### What to produce
Wherever the word "from" appears in a line of the records, copy that line.

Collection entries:
First-principles data

* Mg8SSe7 in P3m1: HSE06 E_f -1.4 eV atom⁻¹
* trigonal Hf₂NiCu₃AlGa in P3m1, +1.5% biaxial strain parallel to (0001): r2SCAN electronic DOS in a window of about ±0.4 eV centered on the Fermi energy 0.388 states/eV per atom, half-trace of the in-plane stress tensor (compression negative) 4.525 GPa
* orthorhombic NbW₂Al₆ in C222: PBEsol electronic DOS in a window of about ±0.2 eV centered on the Fermi energy 0.766 states/eV per atom
* tetragonal MnV₄Co₂Pd in I4/mmm, in the MnFe₄Co₂Pd lattice: r2SCAN (remark: doubtful) magnetic moment 0.8 Bohr magnetons per atom
* tetragonal V₂MoSi₂ in P4/mbm: BEEF-vdW E_f -0.4 eV atom⁻¹
* cotunnite-type cadmium fluoride, +2% biaxial strain parallel to (010): HSE06+BSE RI at 589 nm (incl. excitons) 1.724; vs measured: unstrained CdF2 (Fm-3m): refractive index 1.56 (at 589 nm, 298 K)
* rhombohedral Sc₃In₃WO₁₂ in R3: HSE06 volume 12 Å³ per atom
* Sr2Ag3GaSn4 in P-4m2: LDA+SOC (remark: doubtful) electronic DOS in a window of about ±0.2 eV centered on the Fermi energy 0.396 states/eV per atom
* LiAgC2 in P-6m2: MN15-L CBM effective mass 0.35 mₑ
* Cd3Mg2Te5 in R3m: PBEsol CBM effective mass 0.10 mₑ
* tetragonal ZrCu₂Ni₂In in P4̄m2: PET-OMat-S (machine-learned potential) E_f -0.3 eV atom⁻¹
* tetragonal Cs₂FeBrF₆ in I4/mmm, -2.4% uniaxial strain parallel to [110]: PBEsol volume 20 Å³ per atom
* tetragonal AgCuZnSiTe₄ in I4̄: SCAN+rVV10 volume 27 Å³ per atom
* rhombohedral As₂S₂Se in R3m, +0.5% biaxial strain parallel to (0001): DD-RSH-CAM theoretical minimum direct energy gap 1.069 eV
* tetragonal LuMn₂Sn₂ in I4/mmm: SCAN+rVV10 (remark: not the ground state) magnetic moment 0.0 Bohr magnetons per atom
* tetragonal AgInGeSe₄ in I4̄: r2SCAN E_f -0.5 eV atom⁻¹
* h-BN in P63/mmc, -1.5% biaxial strain in the (0001) plane: rev-vdW-DF2 volume 9 Å³ per atom; vs measured: unstrained BN (P63/mmc): volume 9.04 Å³/atom (diffraction)
* orthorhombic ZrNbFe₂P₂ in Pmn2₁, under +4.5% shear between [001] and [010]: optB88-vdW (remark: doubtful: the average over energy may be far from the value at the Fermi level itself, and can even change the other way) electronic DOS in a window of about ±0.4 eV centered on the Fermi energy 0.657 states/eV per atom
* orthorhombic V₆MnCo in Cmmm, -0.75% biaxial strain parallel to (010): HSE06 electronic DOS in a window of about ±0.4 eV centered on the Fermi energy 0.628 states/eV per atom, E_strained − E_unstrained 2.186 meV/atom, half-trace of the in-plane stress tensor (compression negative) -3.856 GPa
* rhombohedral zinc oxide in R3m, -3% biaxial strain parallel to (101̄0), zero out-of-plane strain: CHGNet 0.3.0 (machine-learned potential) E_strained − E_unstrained 20.29 meV/atom, half-trace of the in-plane stress tensor (compression negative) -9.634 GPa
* triclinic C₈H₇BrO₂ in P1̄, -1% biaxial strain parallel to (001): r2SCAN+D3(BJ) (remark: doubtful) harmonic mean of the directional hole effective masses 3.060 mₑ
* rhombohedral Sb₂Se₂Te in R3̄m, -2% uniaxial strain parallel to [112̄0]: LDA volume 27 Å³ per atom; vs measured: unstrained Sb2Se2Te (R3m): volume 28.79 Å³/atom (diffraction)
* orthorhombic Ga₂AlN₂Sb in Imm2, in the Ga₂AlN₂As lattice: r2SCAN mean nearest-neighbour distance 2.027 Å, mean distance between the antimony site and the 4 closest atoms 2.494 Å
* tetragonal TaW₂SiMo₂ in I4/mmm: HSEsol electronic DOS in a window of about ±0.4 eV centered on the Fermi energy 0.535 states/eV per atom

crystal & space group & functional & r2SCAN gap with SOC [eV] & measured \\
\hline
monoclinic Ba2SrAl2As4 & No. 12 & r²SCAN+SOC & 0.52 & - \\
monoclinic potassium hexachlorotellurate(IV) & - & r²SCAN+SOC & 2.72 & - \\
tetragonal Bi3O4Cl & No. 123 & r²SCAN+SOC & 1.17 & Bi3O4Cl (C2/c): optical gap 2.79 eV (powder, indirect) \\
GaRhO3 & Cmc21 & r²SCAN+SOC & 1.64 & - \\
Cu2CoGaO4 & P-3m1 & r²SCAN+SOC & 1.26 & - \\
AgC4PN4F2 & Pbcm & r²SCAN+SOC & 3.98 & - \\
monoclinic C5H9N2O4P & No. 4 & r²SCAN+SOC & 3.29 & - \\
Cs3SrHg2F9 & P-3m1 & r²SCAN+SOC & 2.63 & - \\
monoclinic C8H10I2 & No. 15 & r²SCAN+SOC & 3.54 & - \\
La3TiO4Cl5 & Pnma & r²SCAN+SOC & 3.93 & - \\
tetragonal Sr8Bi4OF2 & No. 139 & r²SCAN+SOC & 0.75 & - \\
monoclinic C12H22BN & No. 4 & r²SCAN+SOC & 6.75 & - \\
trigonal zirconium(IV) molybdate (ZrMo2O8) & No. 164 & r²SCAN+SOC & 3.58 & - \\
monoclinic Cs3TlSe3 & No. 12 & r²SCAN+SOC & 1.89 & - \\
monoclinic TeSe4 & No. 9 & r²SCAN+SOC & 0.72 & Te0.2Se0.8 (alloy, P3121): band gap 1.53 eV (film, transmittance and reflectance) \\
monoclinic germanium(IV) oxide (GeO2) & No. 9 & r²SCAN+SOC & 4.30 & GeO2 (rutile, P42/mnm): band gap 4.68 eV \\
* Ti₂RuOs (Fm3̄m): MACE-MPA-0 (machine-learned potential) energy of mixing from TiOs and TiRu in the Pm-3m structure 0.786 meV/atom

### Output of the exercise
* orthorhombic ZrNbFe₂P₂ in Pmn2₁, under +4.5% shear between [001] and [010]: optB88-vdW (remark: doubtful: the average over energy may be far from the value at the Fermi level itself, and can even change the other way) electronic DOS in a window of about ±0.4 eV centered on the Fermi energy 0.657 states/eV per atom
* Ti₂RuOs (Fm3̄m): MACE-MPA-0 (machine-learned potential) energy of mixing from TiOs and TiRu in the Pm-3m structure 0.786 meV/atom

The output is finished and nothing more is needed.